Interesting People mailing list archives

Re: PRIVACY ISSUE WITH the new White House web site? CORRECTION


From: David Farber <dave () farber net>
Date: Thu, 22 Jan 2009 10:17:07 -0500



Begin forwarded message:

From: Steven Champeon <schampeo () hesketh com>
Date: January 21, 2009 1:49:42 PM EST
To: David Farber <dave () farber net>
Cc: Karl Auerbach <karl () cavebear com>
Subject: Re: [IP] PRIVACY ISSUE WITH the new White House web site? CORRECTION


For IP, if you wish.

on Wed, Jan 21, 2009 at 11:38:23AM -0500, David Farber forwarded:
From: Karl Auerbach <karl () cavebear com>
Date: January 21, 2009 11:09:30 AM EST

<snip>

That's a lot of stuff, much of it. Some of it obvious - such as my
screen resolution, whether I've got Microsoft Silverlight. But a lot
of it is opaque to me. Webtrends gets to see this, to keep it, to
aggregate and cross-link it with other data, and to sell it to others,
with no visible constraint from the whitehouse.gov privacy policy.

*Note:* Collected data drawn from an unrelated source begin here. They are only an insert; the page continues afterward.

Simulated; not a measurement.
{"material": "monolayer HfSe₂ on Pt(111)", "family": "contacts to monolayer semiconductors", "design": {"channel": "HfSe2", "contact": "Pt", "face": null}, "system": "monolayer HfSe₂ on Pt(111)", "channel": "HfSe₂", "contact": "Pt", "contact_structure": "fcc", "contact_face": "(111)", "method": "One unstrained sheet on a slab of the contact, relaxed in r²SCAN+rVV10 by our DFT code, with 0.1 eV of Gaussian smearing, from a structure that the learned potential PET-MAD had chosen and relaxed. The free sheet's HSE06 band edges, with spin–orbit shifts from r²SCAN in VASP, are placed by the electrostatic potential at the sheet's innermost atoms. The values are the cells' weighted mean.", "check_against_measurements": {"summary": "Against published spectra of 18 monolayers on clean conductors (such as those of Bruix et al.), hole barriers were 0.20 eV off (root mean square, and 0.64 at worst), and the change from one channel to another 0.13 eV off, while three monolayer transistors' electron barriers (Xing et al. and Liu et al.) were 0.16 to 0.63 eV under the calculated ones. The change from one contact to another is much less sure: in those spectra it was 0.23 eV off, no better than predicting no change (0.20), and in devices, mostly of thicker flakes that were calculated as one sheet, it was 0.34 eV off against 0.42, a gain that rests on one laboratory's series, with only 5 of 14 large calculated changes measured at half their size or more. One more measured contact gave no result, as its relaxation didn't settle. A later comparison, with one spectrum each of MoSSe, WSSe, PtTe₂, phosphorene, 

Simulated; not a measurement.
{"step": "AlH3Br* → AlH3* + Br*", "face": "Al₃Ti(110)", "about": "Part of a network of reactions for the thermal atomic layer deposition of Al3Ti on itself. The slab was cut from the crystal at rev-vdW-DF2's lattice (a = 3.833, c = 8.610 Å), and is 8.1 Å thick, with its lowest 57% of atoms held and Al outermost. In rev-vdW-DF2 it had the lowest surface energy of 23 endings of 9 low-index faces that aren't polar, each in its smallest cell, at chemical potentials midway between those of the film's equilibria with its two neighbouring solids. In rev-vdW-DF2's tests of this slab with Cl, CO and an adatom, a finer k-mesh than the energies' moved an energy of adsorption by up to 0.03 eV (1.9%), a wider cell (where the site was the same) by 0.007 eV (0.5%), and more held layers by 0.07 eV (4.5%), where the percentages are of those energies' mean size.", "method": "Plane-wave PAW DFT in our DFT code. rev-vdW-DF2 made the structures and vibrations, from starts that learned potentials proposed, and r²SCAN+rVV10, optB88-vdW and RPBE are single points on those structures. optB88-vdW is close kin to rev-vdW-DF2, so their agreement shows little, and RPBE has no dispersion, so it binds large fragments too weakly. A star marks what is adsorbed. Each fragment is alone in its cell on a clean face, where a film that grows is crowded and rough. Energies are electronic, with no zero-point energy unless they say so. The slab is Al66Ti18, with its lowest 48 atoms held, in a cell of 1.40 nm² by 25 Å, with a dipole correction. Its k-mesh is 2×2 shifted for structures and 3×3 shifted for energies, which are extrapolated from a Gaussian smearing of 0.2 eV. Each energy had a search for lower electronic states. rev-vdW-DF2's also tested for a magnet, and the other methods have spin only where it found one. Reactants and products are each at their lowest found, and apart, from runs that aren't among those timed here. Atoms count as bonded within 1.22 times the sum of their covalent radii plus 0.1 Å, and hollows of different stacking aren't told apart.", "search": "The learned potential PET-MAD began 18 scans and 40 guesses with the bonds half made, and refined the lowest, which it also tried at 24 other places. Another learned potential climbed from 32 copies of the lowest tops. DFT tried 3 of the lowest paths, and a lower one may exist. Moves between sites and conformers are taken to be faster than the step. One calculator jumped between all these structures, which is the likely cause of any warning on its trajectory's energy.", "known_errors": ["Against 15 barriers of small molecules on Ru, Rh, Ir and NiAl, derived from measurements (three are those of functionals that match molecular beams, one of them RPBE), the mean absolute error was 0.41 eV (46% of the mean size) in rev-vdW-DF2, 0.50 (55%) in r²SCAN+rVV10, 0.35 (39%) in optB88-vdW and 0.16 (18%) in RPBE. On average rev-vdW-DF2 put the 7 from the gas 0.56 eV (77%) too low, the 5 splittings on the surface 0.29 eV (31%) too low and the 3 recombinations 0.28 eV (22%) too high. In rev-vdW-DF2, 29 differences between them of over 0.2 eV (0.87 on average) were 58% off, and 86% had the right sign. So rev-vdW-DF2 missed our pass mark (0.2 eV and 25%, with differences under 50% off and 85% right in sign). RPBE met it. Trends between faces are barely tested. No measured case had a halogen, a precursor or a large ligand, or was on Mo or a silicide.", "In all 26 whole reactions that were checked against tabulated enthalpies (of metal halides, carbonyls and RuO₄), all four methods put the way from the gaseous precursor to the film too far uphill, by a mean 1.6 to 1.9 eV a molecule (47% to 57% of the mean size). Their spread doesn't show this error, and how it's shared among the steps is unknown.", "A random 162 steps were searched again on PET-MAD alone, about three times as hard and from another seed. In rev-vdW-DF2 its top was over 0.1 eV lower (about 14% of a typical barrier) in 24, and that much higher in 11. Only 10 of the lower ones were converged saddles that lead to the products, and those were at most 0.5 eV lower.", "As a test of the program alone, VASP made r²SCAN+rVV10 single points on the same structures for 83 steps of smaller fragments without spin. Its barriers differed from our DFT code's by a mean 0.003 eV (0.5% of their mean size), and by at most 0.01."], "outcome": "The top is a saddle that was converged on DFT's forces, with a negative curvature along its mode. DFT relaxations from its two sides gave the structures before and after it.", "top_above_the_reactants_eV": {"rev-vdW-DF2": 0.33, "r²SCAN+rVV10": 0.39, "optB88-vdW": 0.3, "RPBE": 0.3, "range": "0.09 eV, 27% of their mean size (0.09 eV without RPBE)"}, "reaction_energy_eV": {"rev-vdW-DF2": 0.09, "r²SCAN+rVV10": 0.12, "optB88-vdW": 0.05, "RPBE": 0.02, "range": "0.10 eV, of values near zero (0.07 eV without RPBE)", "signs": "too near zero to tell"}, "rates": {"about": "By transition-state theory, at kT/h over the highest in free energy of the top and the two sides, with no tunnelling, diffusion or count of equivalent paths. Where two fragments meet, a constant is per site, and is to be multiplied by both coverages. The adsorbate's atoms vibrate harmonically on a rigid slab, with imaginary modes and those under 50 cm⁻¹ raised to that, which understates the entropy of what is loosely bound.", "°C": [200, 300, 400], "forward": {"rev-vdW-DF2_zero_point_change_to_the_top_eV": -0.02, "rev-vdW-DF2_prefactor_over_the_top_at_300_°C_per_s": "6.8e+12", "log10_rate_constant_per_s": {"rev-vdW-DF2": [9.5, 10.1, 10.6], "r²SCAN+rVV10": [8.8, 9.6, 10.1], "optB88-vdW": [9.8, 10.4, 10.8], "RPBE": [9.8, 10.4, 10.8], "range": [1.0, 0.8, 0.7], "range_without_RPBE": [1.0, 0.8, 0.7]}}, "backward": {"rev-vdW-DF2_zero_point_change_to_the_top_eV": -0.03, "rev-vdW-DF2_prefactor_over_the_top_at_300_°C_per_s": "4.2e+12", "log10_rate_constant_per_s": {"rev-vdW-DF2": [10.4, 10.8, 11.1], "r²SCAN+rVV10": [10.0, 10.5, 10.8], "optB88-vdW": [10.2, 10.6, 11.0], "RPBE": [9.8, 10.3, 10.7], "range": [0.6, 0.5, 0.4], "range_without_RPBE": [0.4, 0.3, 0.3]}}}, "in_rev-vdW-DF2": {"apart": {"AlH3Br*": "Al to 2 Al and 1 Ti; H to 1 Al (×2); H to 1 Al and 1 Ti", "AlH3*": "Al to 2 Al and 1 Ti; H to 1 Al (×2)", "Br*": "Br to 2 Al"}, "along_the_path": {"before": {"eV_against_the_top_on_the_structures_mesh": -0.17, "parting_Al1–Br2_Å": 2.51, "bonded": "Al to 4 Al and 1 Ti; Br to 1 Al; H to 1 Al (×3)"}, "top": {"eV_against_the_top_on_the_structures_mesh": 0.0, "parting_Al1–Br2_Å": 2.77, "bonded": "Al to 4 Al and 1 Ti; Br to 1 Al; H to 1 Al (×2)"}, "after": {"eV_against_the_top_on_the_structures_mesh": -0.28, "parting_Al1–Br2_Å": 3.8, "bonded": "Al to 2 Al and 1 Ti; Br to 2 Al; H to 1 Al (×2)"}}, "at_the_top": {"bonds_to_the_slab_Å": {"Al1–Al(s)": [2.69, 2.71, 2.91, 3.06], "Al1–Ti(s)": [2.79], "Br2–Al(s)": [2.48], "H4–Al(s)": [1.78], "H5–Al(s)": [1.71]}, "own_bonds_Å": {"Al1–Br2": 2.77, "Al1–H3": 1.63, "Al1–H4": 1.8, "Al1–H5": 1.84}, "bader_charge_e": -1.66, "bader_charges_e": {"Al1": 1.48, "Br2": -0.78, "H3": -0.7, "H4": -0.82, "H5": -0.83}, "work_function_eV": {"clean": 4.3, "with_it": 4.67}, "d_band_centre_of_the_bonded_atoms_when_clean_eV": 1.23, "largest_move_of_a_slab_atom_Å": 0.18, "wavenumbers_cm-1": "171i 45 65 135 186 240 249 508 628 725 973 1056 1196 1389 1647", "structure_Å": "Al1 0.00 0.00 1.41; Br2 1.88 -1.73 2.49; H3 -1.06 -0.97 2.20; H4 1.25 1.24 1.79; H5 -1.09 1.45 1.70; Ti(s) 0.14 -0.21 -1.37; Al(s) -1.22 -2.25 0.02; Al(s) 1.53 1.84 0.14; Al(s) 1.53 -2.30 0.11; Al(s) -1.28 1.96 0.08"}}, "run_times": ["a search for a fragment's poses with the learned potential PET-MAD (89 atoms): 292 s on 16 vCPUs (Intel Xeon).", "a search for a step's saddles with the learned potential PET-MAD (89 atoms): 546 s on 16 vCPUs (AMD EPYC).", "rev-vdW-DF2 search for a saddle and its ends in our DFT code, with the learned potential PET-MAD choosing the steps, 2 runs (89 atoms): 378 to 424 s each on 16 vCPUs (AMD EPYC, Intel Xeon).", "rev-vdW-DF2 relaxation of a slab in our DFT code (84 atoms): 22 s on 16 vCPUs (AMD EPYC).", "rev-vdW-DF2 single point on a slab in our DFT code, with a search for lower electronic states, 3 runs (84 to 89 atoms): 16 to 228 s each on 16 vCPUs (AMD EPYC).", "r²SCAN+rVV10 single point on a slab in our DFT code, with a search for lower electronic states, 2 runs (84 to 89 atoms): 87 to 90 s each on 16 vCPUs (AMD EPYC).", "optB88-vdW single point on a slab in our DFT code, with a search for lower electronic states, 2 runs (84 to 89 atoms): 23 to 52 s each on 16 vCPUs (AMD EPYC, Intel Xeon).", "RPBE single point on a slab in our DFT code, with a search for lower electronic states, 2 runs (84 to 89 atoms): 21 to 25 s each on 16 vCPUs (AMD EPYC).", "searches for saddles and their ends with a learned potential, and not DFT (89 atoms): 6 s on one shared H100.", "rev-vdW-DF2 force constants of an adsorbate by finite differences in our DFT code (89 atoms): 711 s on 16 vCPUs (Intel Xeon)."]}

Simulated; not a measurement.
{"film": "Rh", "face": "Rh(111)", "precursor": "RhCp(CO)2", "co_reactants": ["H2O2"], "abbreviations": {"CpH": "cyclopentadiene, C5H6", "Cp": "cyclopentadienyl, C5H5"}, "about": "A calculated cycle of thermal atomic layer deposition (ALD), in growth on one face of the film itself, so it says nothing of nucleation on another material. Its values are calculated, and use a measurement only where they say so. The precursor and the process may never have been tried, and volatility wasn't calculated. * marks an adsorbed species, (g) a gas and (s) a solid. Formulas show which atoms are joined, and no multiple bonds.", "caveat": "In rev-vdW-DF2's tests of this slab with Cl, CO and an adatom, a finer k-mesh than the energies' moved an energy of adsorption by up to 0.01 eV (0.6%), a wider cell (where the site was the same) by 0.04 eV (2.1%), and more held layers by 0.06 eV (3.0%), where the percentages are of those energies' mean size. The clean slab has no moment in rev-vdW-DF2, but r²SCAN+rVV10 has a magnetic state that is 3 meV an atom lower, which isn't used.", "series": ["Thermal ALD on Rh(111) with H2O2, in which the metal's precursor changes", "Thermal ALD on Rh(111) from RhCp(CO)2, in which the co-reactant changes", "Thermal ALD from RhCp(CO)2 and H2O2, in which the film or its face changes"], "conditions": "RhCp(CO)2 at 10 Pa for 2 s, then H2O2 at 100 Pa for 10 s, each followed by 5 s in vacuum.", "method": {"slab": "The slab was cut from the crystal at rev-vdW-DF2's lattice (a = 3.811 Å), and is 6.6 Å thick, with its lowest 50% of atoms held.", "dft": "Plane-wave PAW DFT in our DFT code. Each adsorbed fragment and each step was calculated alone on a slab about 11 to 14 Å wide. Learned potentials proposed poses and paths, and rev-vdW-DF2 gave the structures and the adsorbates' harmonic vibrations. r²SCAN+rVV10, optB88-vdW and RPBE are single points on those. optB88-vdW is close kin to rev-vdW-DF2, so their agreement shows little. RPBE has no dispersion, and can leave a molecule unbound on those structures, which acts as a false barrier to its landing, so its kinetics means little for bulky precursors.", "network": "The steps were listed by rule: the loss of each ligand, the scissions of small fragments, chosen transfers of H and of ligands, and the ways to volatile products. A step outside that list may be faster. A metal complex or silane that any of our cycles doses is taken only in the pose in which it lands, even where a step makes it on the face. Some have a form that is lower by 0.2 to about 2 eV, so such a step can be far too slow. A larger ligand breaks down only by the one or two routes that a rough search with the learned potential PET-MAD found easiest, and takes H in one order. That choice matters: for one Ru precursor, adding other cycles' carbon fragments cut the growth 7 to 600 times, and the precursor's own deposition thousands of times.", "rates": "Harmonic transition-state theory, on the adsorbates' own modes less a saddle's lowest, with those under 50 cm⁻¹ raised to that, and ideal gases with their full entropy. There's no tunnelling, and equivalent paths count once. Diffusion and a molecule's landing in its adsorbed state are assumed to have no barrier. An atom joins or leaves a solid, with no barrier, as a bare adatom. On a flat face a lone one usually lies well above the solid, so the last ligand may leave more easily at a real step or island. A metal atom can also do so with one of the face's O, as at a kink, and in a further run with one halogen. Either can give etching, which may or may not be real. Where DFT's layers of a compound film's own elements, or of Al or Zn, gather into islands, atoms also pass straight between those and the solids, which can speed etching as well as growth, though a step's values are a lone adatom's. Other atoms first have to leave theirs.", "simulation": "Our own mean-field rate equations, with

I'm not arguing with the question of whether or not it's a privacy
violation or worthy of documentation for Web Trends to know your
browser window size at the time of a visit to whitehouse.gov, but if
you're curious about the gory details being leaked, it's all in the
Javascript file used to create the string:

http://www.whitehouse.gov/includes/webtrends.js

dcssip: the window.location.hostname (whitehouse.gov)
dcsuri: window.location.pathname (the bit after the / in the URL)
dcsref: the referring URL (the URL that linked to this page)
dcscfg: always set to '1', apparently
WT.co_f: if you have a WebTrends cookie, this contains its id
WT.vtid: also the id
WT.vtvs: time since last visit
WT.tz: your time zone
WT.bh: the current hour
WT.ul: "user language", or what your browser is set to accept
WT.cd: color depth in bits
WT.sr: screen resolution
WT.jo: is Java enabled?
WT.ti: the title of the current page
WT.js: is Javascript enabled (kind of a stupid data point, really)
WT.jv: javascript version supported by the browser
WT.ct: connection type, if known (wireless?)
WT.bs: browser viewport size
WT.fv: Adobe Flash version
WT.slv: Microsoft SilverLight version
WT.tv: always "8.6.0", probably Web Trends script version
WT.dl: always 0, not sure what this is
WT.ssl: whether the site was accessed using SSL / https
WT.es: full hostname and path (dcssip + dcsuri)
WT.vt_f_tlh: the current time

Also, if you have a query box, the script will include whatever string
was in the box (presumably to correlate search terms and the sites that
you navigate to subsequently). That's pretty much the *only*
privacy-cringe-inducing thing I see aside from the pure aggregate
information you can presumably derive from this (being able to track
your visits online via advertising network cookies being a much more
serious issue, IMHO).

And frankly, that Javascript can access the text in the query box is
more a serious security flaw in Javascript; that the White House Web
developers might want to know when it's safe to use Flash or whether
they should bother to use the 216-color Web-safe palette when designing
their images, or what search terms are being used to find what content
on the site is part of how any sane and effective Web developer
operates. Yes, it should be acknowledged in the privacy policy. But
I don't see, query box issue aside, what the big deal is.